15.   On March 11, 2016, the applicant was informed that the respondent was making an insurance claim against the carrier for damage incurred during the shipment.

16.   In late March 2016, CM, an employee of the applicant, emailed the respondent that the carrier’s insurance underwriter wanted the supplier’s invoice for the 5 damaged items.

17.   On May 25, 2016, CM again emailed the respondent asking for the original invoice for the damaged products. 

18.   The carrier’s insurer denied the claim. The applicant’s emails shows that it thought the claim was denied because someone signed for the delivery.

19.   The respondent wrote to the applicant explaining that, because the five doors were damaged, it had to order replacements at a cost of $1,507.  The invoice filed in evidence supports this valuation.

20.   In October 2017, the applicant and respondent exchanged emails.  The applicant said that if the respondent paid their invoices in full, they would then credit the respondent’s account $1,507.

21.   I find that the applicant provided shipping logistics services to the respondent in early December 2015 at a cost of $1,223.33.  However, I also find that items in the shipment were damaged and had to be replaced at a cost of $1,507 plus shipping.
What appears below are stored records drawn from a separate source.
Values estimated by a neural network for real and hypothetical materials

Q: What does ML-r2SCAN give for SrSc₃Hf₄ in P4/mmm, no. 123?
A: The estimated band gap with spin-orbit coupling is 0.0 eV.

Task: estimate the ML-HSE06 result for ThMgF₆ in R3̄, no. 148.
Answer: estimated band gap with spin-orbit coupling 9.1 eV

Task: estimate the ML-r2SCAN result for ScMn₄Cr₄Ga₄ in R3̄m, no. 166.
Answer: estimated band gap with spin-orbit coupling 0.0 eV

Task: estimate the ML-HSE06 result for KSrPuF6 in P1.
Answer: estimated band gap with spin-orbit coupling 3.5 eV

Task: estimate the ML-r2SCAN result for RhPt₂Zn₈ in Immm, no. 71.
Answer: estimated band gap with spin-orbit coupling 0.0 eV

Q: What does ML-r2SCAN+rVV10 give for Cu₃InZrTe₄ in P2₁/m, no. 11?
A: The estimated band gap with spin-orbit coupling is 0.4 eV.

Task: estimate the ML-r2SCAN+rVV10 result for K₄US₅ in I4, no. 79.
Answer: estimated band gap with spin-orbit coupling 1.0 eV

Q: What does ML-r2SCAN give for Li₂TiVSi₂RuW in F4̄3m, no. 216?
A: The estimated band gap with spin-orbit coupling is 0.0 eV.

Task: estimate the ML-HSE06 result for HgHfS₃ in Cmc2₁, no. 36.
Answer: estimated band gap with spin-orbit coupling 2.1 eV

Task: estimate the ML-r2SCAN+rVV10 result for Ag₂LiGeSe₄ in I4̄, no. 82.
Answer: estimated band gap with spin-orbit coupling 0.0 eV

Task: estimate the ML-r2SCAN result for K₂Al₅Tl₃I₂₀ in Cc, no. 9.
Answer: estimated band gap with spin-orbit coupling 3.1 eV

Q: What does ML-r2SCAN+rVV10 give for Pd₂In₂S₇ in Imm2, no. 44?
A: The estimated band gap with spin-orbit coupling is 0.5 eV.

Task: estimate the ML-r2SCAN result for Sr₃Pd₈Bi in R3m, no. 160.
Answer: estimated band gap with spin-orbit coupling 0.0 eV

Task: estimate the ML-r2SCAN result for InIrGaAl in C2/m.
Answer: estimated band gap with spin-orbit coupling 0.0 eV

Task: estimate the ML-HSE06 result for BaPd₂S₄ in P2₁/m, no. 11.
Answer: estimated band gap with spin-orbit coupling 1.8 eV

Q: What does ML-r2SCAN give for La6O2NTe3 in C2/m?
A: The estimated band gap with spin-orbit coupling is 0.0 eV.

Task: estimate the ML-r2SCAN result for Sn₆Bi₉Sb₃S₂ in I4/m, no. 87.
Answer: estimated band gap with spin-orbit coupling 0.0 eV

Q: What does ML-r2SCAN give for La₆IrAu₅ in Cmmm, no. 65?
A: The estimated band gap with spin-orbit coupling is 0.0 eV.

Q: What does ML-HSE06 give for LiLaSeS in P3m1, no. 156?
A: The estimated band gap with spin-orbit coupling is 3.2 eV.

Task: estimate the ML-r2SCAN+rVV10 result for FrSnSe₂S in P1̄, no. 2.
Answer: estimated band gap with spin-orbit coupling 1.5 eV

Q: What does ML-r2SCAN+U give for Ra2CuTeO6 in I4/m?
A: The estimated band gap with spin-orbit coupling is 1.6 eV.

Q: What does ML-HSE06 give for SrB2 in I4/mmm?
A: The estimated band gap with spin-orbit coupling is 0.0 eV.

Task: estimate the ML-r2SCAN+rVV10 result for BeZrTe in Cmcm.
Answer: estimated band gap with spin-orbit coupling 0.0 eV

Q: What does ML-r2SCAN give for LiTlSnS3 in Cc?
A: The estimated band gap with spin-orbit coupling is 2.1 eV.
Compound	Space group	Theory	Electron polaron binding [meV]
rhombohedral calcium nickel oxide (Ca4NiO6)	No. 167	ML-r2SCAN+U	219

ML estimates for possibly hypothetical materials (not calculations):

## crystalline IrW on amorphous ZrO2
ML-r2SCAN results
remark: a learned potential made the glass; this method failed a lab check
EWF: 4.37 eV

## crystalline MoZrC2/amorphous HfO2, with 2 interfacial O atoms per nm²
ML-r2SCAN results
remark: a learned potential made the glass; this method failed a lab check
EWF: 3.88 eV

## Au3Zn/amorphous Al2O3
ML-r2SCAN results
remark: a learned potential made the glass; this method failed a lab check
EWF: 4.48 eV

## crystalline VN/amorphous HfSiO4
ML-r2SCAN results
remark: a learned potential made the glass; this method failed a lab check
EWF: 4.34 eV

## crystalline ZrTaN2/amorphous Al2O3, with 2 interfacial O atoms per nm²
ML-r2SCAN results
remark: a learned potential made the glass; this method failed a lab check
EWF: 5.06 eV

## crystalline Rh3ZrN4/amorphous HfO2
ML-r2SCAN results
remark: a learned potential made the glass; this method failed a lab check
EWF: 4.18 eV

## Mg3Pb/amorphous SiO2
ML-r2SCAN results
remark: a learned potential made the glass; this method failed a lab check
EWF: 3.50 eV

## crystalline Re3Pb/amorphous Al2O3, with 2 interfacial O atoms per nm²
ML-r2SCAN results
remark: a learned potential made the glass; this method failed a lab check
EWF: 4.70 eV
A fitted model's guesses for known or invented materials (not first-principles results)

Pb6O4(YO3)(NO3) (Pmmn) by ML-r2SCAN+rVV10 shifted to the HSE06 gap -> c-axis refractive index at 589 nm 2.27
PbAs2O4 (P21/c) by ML-r2SCAN+rVV10 -> total magnetic moment per atom 0.000 μB/atom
Neural-network predictions for possibly hypothetical materials.

ML-HSE06+D3 run on MgNi2GeS4 (space group #82) finished: ΔHf = -0.64 eV/atom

Output of a DFT surrogate for materials that may not exist:

Within ML-r2SCAN, La4Pd3Si (space group Im-3m) is found to have a crystal binding energy relative to isolated atoms of 4.84 eV per atom.
Al2Rh3S (space group I4/mmm) was studied in ML-r2SCAN, where its crystal binding energy relative to isolated atoms equals 5.18 eV per atom.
Within ML-DFT (r2SCAN), amorphous Ca81Mg19 oxynitride with 8% N (remark: a learned potential made the glass) is found to have a static dielectric constant of 13.9.
Within ML-r2SCAN with HSE06's shift, amorphous As51Ge30Te11S8 (remark: a learned potential made the glass; this method failed a lab check) is found to have a predicted Tauc gap of 0.57 eV.
a-Al–Ge–Si–Se (27 at.% Al, 8 at.% Ge, 7 at.% Si and 58 at.% Se) was studied in ML-r2SCAN with HSE06's shift (remark: a learned potential made the glass; this method failed a lab check), where its predicted Tauc gap equals 2.21 eV.
amorphous titanium lanthanum oxide (La/(Ti+La) = 0.16) was studied in ML-DFT (r2SCAN) (remark: a learned potential made the glass), where its static dielectric constant equals 30.8.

# Surrogate-model predictions for real and hypothetical materials

Cs<sub>4</sub>HgAs<sub>2</sub> (space group R-3m, no. 166)
functional: ML-r2SCAN+rVV10
bulk modulus under hydrostatic loading: 12 GPa

Ta<sub>3</sub>CoZn<sub>3</sub>Si<sub>2</sub> (space group P-62m, no. 189)
functional: ML-r²SCAN
bulk modulus under hydrostatic loading: 190 GPa

ordered Ba<sub>0.25</sub>Sr<sub>0.25</sub>Ca<sub>0.5</sub> (space group F-43m, no. 216)
functional: ML-r²SCAN
bulk modulus under hydrostatic loading: 14 GPa

AuMoFe2Ir2Al2 (space group P-4m2)
functional: ML-r²SCAN
bulk modulus under hydrostatic loading: 201 GPa

Ti2SnN (space group R-3m)
functional: ML-r²SCAN
bulk modulus under hydrostatic loading: 146 GPa

ordered MgInSe<sub>1.5</sub>S<sub>0.5</sub> (space group C2, no. 5)
functional: ML-r2SCAN+rVV10
bulk modulus under hydrostatic loading: 42 GPa

Nb3VN2As2 (space group P3m1)
functional: ML-r²SCAN
bulk modulus under hydrostatic loading: 208 GPa

Ga<sub>3</sub>AuSi<sub>6</sub> (space group R-3m, no. 166)
functional: ML-r²SCAN
bulk modulus under hydrostatic loading: 85 GPa

Nd2SiS5 (space group Pbam)
functional: ML-r²SCAN
bulk modulus under hydrostatic loading: 76 GPa

Na<sub>4</sub>SiO<sub>4</sub> (space group P-1, no. 2)
functional: ML-r²SCAN
bulk modulus under hydrostatic loading: 61 GPa

Ba<sub>2</sub>TaBi<sub>4</sub>Pb<sub>2</sub>S<sub>10</sub>O<sub>5</sub> (space group P-1, no. 2)
functional: ML-r²SCAN
bulk modulus under hydrostatic loading: 38 GPa

Ca2CoMn3(PO4)6 (space group P1)
functional: ML-r2SCAN+U
bulk modulus under hydrostatic loading: 106 GPa

Ba3Sc5CuNi3 (space group P3m1)
functional: ML-r²SCAN
bulk modulus under hydrostatic loading: 31 GPa

V<sub>3</sub>BN (space group Cmcm, no. 63)
functional: ML-r²SCAN
bulk modulus under hydrostatic loading: 277 GPa

Mg<sub>2</sub>Ag<sub>8</sub>Zn (space group Imm2, no. 44)
functional: ML-r²SCAN
bulk modulus under hydrostatic loading: 86 GPa

MgGdO(AsO4) (space group C2/c)
functional: ML-r²SCAN
bulk modulus under hydrostatic loading: 97 GPa

SrIr<sub>5</sub>Zn<sub>7</sub> (space group Imm2, no. 44)
functional: ML-r²SCAN
bulk modulus under hydrostatic loading: 152 GPa

SrNiRuGe<sub>2</sub> (space group I-4m2, no. 119)
functional: ML-r²SCAN
bulk modulus under hydrostatic loading: 77 GPa

Fe2PdZn (space group I4/mmm)
functional: ML-r²SCAN
bulk modulus under hydrostatic loading: 157 GPa

quaternary Heusler MnCoNiAl
functional: ML-r²SCAN
bulk modulus under hydrostatic loading: 179 GPa

LaDy2InO4 (space group P-3m1)
functional: ML-r²SCAN
bulk modulus under hydrostatic loading: 105 GPa

Ca<sub>4</sub>Ti<sub>2</sub>Ni<sub>9</sub>Pt<sub>3</sub> (space group Pmmm, no. 47)
functional: ML-r²SCAN
bulk modulus under hydrostatic loading: 120 GPa

Yb<sub>5</sub>Ta<sub>8</sub>Al<sub>34</sub>Si<sub>6</sub>Ge<sub>6</sub>Ir<sub>5</sub> (space group I-4, no. 82)
functional: ML-r²SCAN
bulk modulus under hydrostatic loading: 127 GPa

ThRu<sub>4</sub>Ga<sub>2</sub> (space group P4<sub>2</sub>/mnm, no. 136)
functional: ML-r²SCAN
bulk modulus under hydrostatic loading: 193 GPa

Predictions of a model fitted to DFT for known or invented materials

When Na4CdP2 (sodium cadmium phosphide) [R-3m] is calculated with ML-r2SCAN+SOC, the SOC-corrected r2SCAN band gap is 1.15 eV.
We ran ML-r2SCAN+SOC on C2Cl4F2 [P2_1/c] and found that its SOC-corrected r2SCAN band gap is 5.37 eV.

The replacement value exceeds the shipping cost.

22.    I find that the applicant then promised to credit the respondent’s account in the amount of $1,507, if the respondent brought its account current.  That is, the respondent has established that the applicant owes it money, not the other way around.

23.   The applicant did not explain why claimed for $925.45.  In this disputed debt claim, I would need to see the credits and debits on the customer’s account in order to hold the respondent responsible for an outstanding charge.

24.   I was not provided any document to show what payments the respondent has made to the applicant, and what specifically, if anything, remains owing. The applicant also chose not to provide any reply submission to address the respondent’s submissions about the damaged goods. In the circumstances, I find that the applicant has failed to establish its claim on a balance of probabilities. 

25.   Under section 49 of the Act, and tribunal rules, the tribunal will generally order an unsuccessful party to reimburse a successful party for tribunal fees and reasonable dispute-related expenses. I see no reason in this case not to follow that general rule. As the respondent paid no tribunal fees, I make no order in this regard. The applicant was unsuccessful, so I do not order any reimbursement of its tribunal fees.

ORDER

26.  I dismiss the applicant’s claims and this dispute.